**WHAT THE TASK ASKS**:
Once the line with "HSE06 (VASP) | 4×3×4 | not given" is found in the entries below, print it and each following line exactly, stopping after the line with "One run is the wall time to compute the 12-atom"; print nothing else.

(Recorded data)
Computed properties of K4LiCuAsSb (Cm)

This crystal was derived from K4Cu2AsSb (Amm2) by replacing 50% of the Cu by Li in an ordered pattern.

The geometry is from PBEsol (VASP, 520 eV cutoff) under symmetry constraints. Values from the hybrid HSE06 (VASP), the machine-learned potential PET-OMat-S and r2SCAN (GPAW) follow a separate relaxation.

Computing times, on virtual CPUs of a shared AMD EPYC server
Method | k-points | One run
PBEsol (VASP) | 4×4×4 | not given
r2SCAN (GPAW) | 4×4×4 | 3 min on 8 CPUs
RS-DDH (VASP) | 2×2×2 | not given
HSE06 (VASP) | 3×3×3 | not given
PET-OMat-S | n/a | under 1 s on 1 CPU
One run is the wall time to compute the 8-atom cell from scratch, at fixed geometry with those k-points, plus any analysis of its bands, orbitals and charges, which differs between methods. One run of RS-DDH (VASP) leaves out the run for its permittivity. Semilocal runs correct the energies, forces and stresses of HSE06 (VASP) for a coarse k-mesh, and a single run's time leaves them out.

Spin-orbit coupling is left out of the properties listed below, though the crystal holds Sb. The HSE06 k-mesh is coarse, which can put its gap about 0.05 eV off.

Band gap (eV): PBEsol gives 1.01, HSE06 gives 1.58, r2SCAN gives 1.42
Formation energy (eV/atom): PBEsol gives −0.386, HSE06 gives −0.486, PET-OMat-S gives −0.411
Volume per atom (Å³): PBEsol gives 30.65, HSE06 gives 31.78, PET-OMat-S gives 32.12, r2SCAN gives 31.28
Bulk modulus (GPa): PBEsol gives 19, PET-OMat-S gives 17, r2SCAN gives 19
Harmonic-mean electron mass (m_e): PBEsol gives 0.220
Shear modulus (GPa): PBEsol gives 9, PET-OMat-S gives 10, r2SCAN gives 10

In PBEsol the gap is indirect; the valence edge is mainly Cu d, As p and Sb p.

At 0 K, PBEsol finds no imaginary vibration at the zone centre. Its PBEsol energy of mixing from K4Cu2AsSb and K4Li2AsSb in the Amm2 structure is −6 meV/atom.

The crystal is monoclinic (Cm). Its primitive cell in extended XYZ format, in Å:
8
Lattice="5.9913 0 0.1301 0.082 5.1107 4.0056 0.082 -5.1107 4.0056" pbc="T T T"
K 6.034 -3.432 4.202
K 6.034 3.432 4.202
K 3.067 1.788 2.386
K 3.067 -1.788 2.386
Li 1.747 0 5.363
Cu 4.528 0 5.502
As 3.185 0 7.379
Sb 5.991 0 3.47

==

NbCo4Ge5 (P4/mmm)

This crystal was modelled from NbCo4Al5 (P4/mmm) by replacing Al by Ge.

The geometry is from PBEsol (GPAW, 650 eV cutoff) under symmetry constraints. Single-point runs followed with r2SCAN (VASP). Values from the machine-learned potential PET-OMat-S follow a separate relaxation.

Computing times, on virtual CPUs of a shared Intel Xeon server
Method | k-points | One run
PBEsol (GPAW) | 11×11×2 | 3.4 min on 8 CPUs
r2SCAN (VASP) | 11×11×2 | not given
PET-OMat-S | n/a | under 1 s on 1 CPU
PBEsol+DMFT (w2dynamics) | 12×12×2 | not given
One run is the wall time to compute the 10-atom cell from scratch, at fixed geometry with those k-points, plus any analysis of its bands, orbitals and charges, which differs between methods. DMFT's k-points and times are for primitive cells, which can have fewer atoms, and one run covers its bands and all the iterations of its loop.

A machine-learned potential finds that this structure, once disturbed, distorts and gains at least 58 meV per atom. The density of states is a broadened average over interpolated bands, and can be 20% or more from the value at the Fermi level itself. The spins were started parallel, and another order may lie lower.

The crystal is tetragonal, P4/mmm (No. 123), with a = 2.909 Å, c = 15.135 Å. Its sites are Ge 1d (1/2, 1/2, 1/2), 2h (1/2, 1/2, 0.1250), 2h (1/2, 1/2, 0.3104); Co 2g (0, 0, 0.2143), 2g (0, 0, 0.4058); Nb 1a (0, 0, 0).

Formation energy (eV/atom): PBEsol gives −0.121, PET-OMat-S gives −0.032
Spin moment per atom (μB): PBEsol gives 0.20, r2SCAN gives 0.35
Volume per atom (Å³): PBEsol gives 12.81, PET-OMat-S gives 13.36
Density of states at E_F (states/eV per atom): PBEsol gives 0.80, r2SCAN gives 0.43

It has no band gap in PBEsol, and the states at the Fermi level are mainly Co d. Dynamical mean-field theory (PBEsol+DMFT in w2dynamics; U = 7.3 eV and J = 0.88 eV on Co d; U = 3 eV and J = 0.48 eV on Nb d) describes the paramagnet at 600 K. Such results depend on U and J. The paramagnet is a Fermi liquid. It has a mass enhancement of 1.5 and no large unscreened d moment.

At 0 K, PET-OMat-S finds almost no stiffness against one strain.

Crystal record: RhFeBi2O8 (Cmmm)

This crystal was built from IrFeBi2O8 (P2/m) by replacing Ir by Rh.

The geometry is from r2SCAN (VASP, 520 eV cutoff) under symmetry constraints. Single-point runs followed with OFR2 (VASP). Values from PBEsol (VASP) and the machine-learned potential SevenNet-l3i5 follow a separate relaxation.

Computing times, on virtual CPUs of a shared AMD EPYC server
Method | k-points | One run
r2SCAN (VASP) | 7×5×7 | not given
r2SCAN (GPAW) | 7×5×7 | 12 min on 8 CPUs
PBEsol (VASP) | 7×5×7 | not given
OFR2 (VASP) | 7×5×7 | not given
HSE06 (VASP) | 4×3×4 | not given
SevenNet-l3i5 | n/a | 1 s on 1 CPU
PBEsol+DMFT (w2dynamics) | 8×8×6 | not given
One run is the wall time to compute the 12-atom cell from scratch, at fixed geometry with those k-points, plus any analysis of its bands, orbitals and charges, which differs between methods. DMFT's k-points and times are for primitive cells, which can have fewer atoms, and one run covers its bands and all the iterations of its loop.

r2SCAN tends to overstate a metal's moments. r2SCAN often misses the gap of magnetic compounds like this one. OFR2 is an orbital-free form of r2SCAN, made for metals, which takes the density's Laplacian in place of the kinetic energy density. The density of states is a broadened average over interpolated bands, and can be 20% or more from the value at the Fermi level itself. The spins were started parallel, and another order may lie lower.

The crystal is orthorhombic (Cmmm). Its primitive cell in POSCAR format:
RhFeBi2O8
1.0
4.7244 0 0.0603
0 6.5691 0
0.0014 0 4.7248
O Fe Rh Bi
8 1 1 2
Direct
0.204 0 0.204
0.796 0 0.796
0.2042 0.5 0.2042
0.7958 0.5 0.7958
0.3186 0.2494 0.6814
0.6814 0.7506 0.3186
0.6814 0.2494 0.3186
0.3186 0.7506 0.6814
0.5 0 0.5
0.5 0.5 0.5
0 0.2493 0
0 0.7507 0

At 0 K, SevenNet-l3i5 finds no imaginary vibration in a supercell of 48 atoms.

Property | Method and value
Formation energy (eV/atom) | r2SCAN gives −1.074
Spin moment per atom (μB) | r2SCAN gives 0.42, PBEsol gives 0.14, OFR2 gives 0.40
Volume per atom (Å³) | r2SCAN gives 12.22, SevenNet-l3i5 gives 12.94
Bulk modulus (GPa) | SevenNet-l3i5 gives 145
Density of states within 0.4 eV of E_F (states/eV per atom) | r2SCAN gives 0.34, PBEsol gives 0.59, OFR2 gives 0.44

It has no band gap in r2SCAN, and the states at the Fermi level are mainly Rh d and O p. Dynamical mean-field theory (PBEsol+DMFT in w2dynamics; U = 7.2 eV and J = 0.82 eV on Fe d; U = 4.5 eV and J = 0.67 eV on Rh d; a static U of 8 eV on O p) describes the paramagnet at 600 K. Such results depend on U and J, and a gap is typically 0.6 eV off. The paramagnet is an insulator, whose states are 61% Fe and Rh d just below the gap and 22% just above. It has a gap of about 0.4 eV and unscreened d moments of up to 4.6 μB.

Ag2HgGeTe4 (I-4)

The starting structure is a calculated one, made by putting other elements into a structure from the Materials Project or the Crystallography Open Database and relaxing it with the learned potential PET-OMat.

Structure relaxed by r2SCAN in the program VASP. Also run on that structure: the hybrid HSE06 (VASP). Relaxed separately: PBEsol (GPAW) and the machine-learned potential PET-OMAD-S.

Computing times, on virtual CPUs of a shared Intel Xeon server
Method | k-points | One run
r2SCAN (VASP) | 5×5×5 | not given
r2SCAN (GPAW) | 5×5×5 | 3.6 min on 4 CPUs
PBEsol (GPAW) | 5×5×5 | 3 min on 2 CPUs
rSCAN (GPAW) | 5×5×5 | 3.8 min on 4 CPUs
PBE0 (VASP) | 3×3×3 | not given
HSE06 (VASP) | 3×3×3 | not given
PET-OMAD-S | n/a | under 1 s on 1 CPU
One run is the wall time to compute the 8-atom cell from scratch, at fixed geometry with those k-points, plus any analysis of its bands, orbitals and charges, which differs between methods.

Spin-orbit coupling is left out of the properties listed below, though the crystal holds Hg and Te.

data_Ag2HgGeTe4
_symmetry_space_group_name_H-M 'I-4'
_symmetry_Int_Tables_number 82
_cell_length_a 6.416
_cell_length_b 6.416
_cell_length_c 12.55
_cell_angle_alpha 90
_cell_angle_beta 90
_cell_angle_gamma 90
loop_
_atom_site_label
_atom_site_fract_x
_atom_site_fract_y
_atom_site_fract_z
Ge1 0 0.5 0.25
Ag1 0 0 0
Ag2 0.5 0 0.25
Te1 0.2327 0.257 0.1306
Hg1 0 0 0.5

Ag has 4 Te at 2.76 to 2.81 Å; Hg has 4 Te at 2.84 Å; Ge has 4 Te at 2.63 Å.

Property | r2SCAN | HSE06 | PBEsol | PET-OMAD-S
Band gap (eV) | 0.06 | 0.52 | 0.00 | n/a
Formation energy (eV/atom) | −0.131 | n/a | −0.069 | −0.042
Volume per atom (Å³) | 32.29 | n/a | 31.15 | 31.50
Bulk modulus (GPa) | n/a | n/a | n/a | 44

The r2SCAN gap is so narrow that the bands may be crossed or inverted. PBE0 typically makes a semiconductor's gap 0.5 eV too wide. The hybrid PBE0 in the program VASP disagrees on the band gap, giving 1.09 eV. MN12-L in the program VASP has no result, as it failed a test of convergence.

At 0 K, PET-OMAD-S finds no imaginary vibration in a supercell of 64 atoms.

**WRITTEN ANSWER**:
HSE06 (VASP) | 4×3×4 | not given
SevenNet-l3i5 | n/a | 1 s on 1 CPU
PBEsol+DMFT (w2dynamics) | 8×8×6 | not given
One run is the wall time to compute the 12-atom cell from scratch, at fixed geometry with those k-points, plus any analysis of its bands, orbitals and charges, which differs between methods. DMFT's k-points and times are for primitive cells, which can have fewer atoms, and one run covers its bands and all the iterations of its loop.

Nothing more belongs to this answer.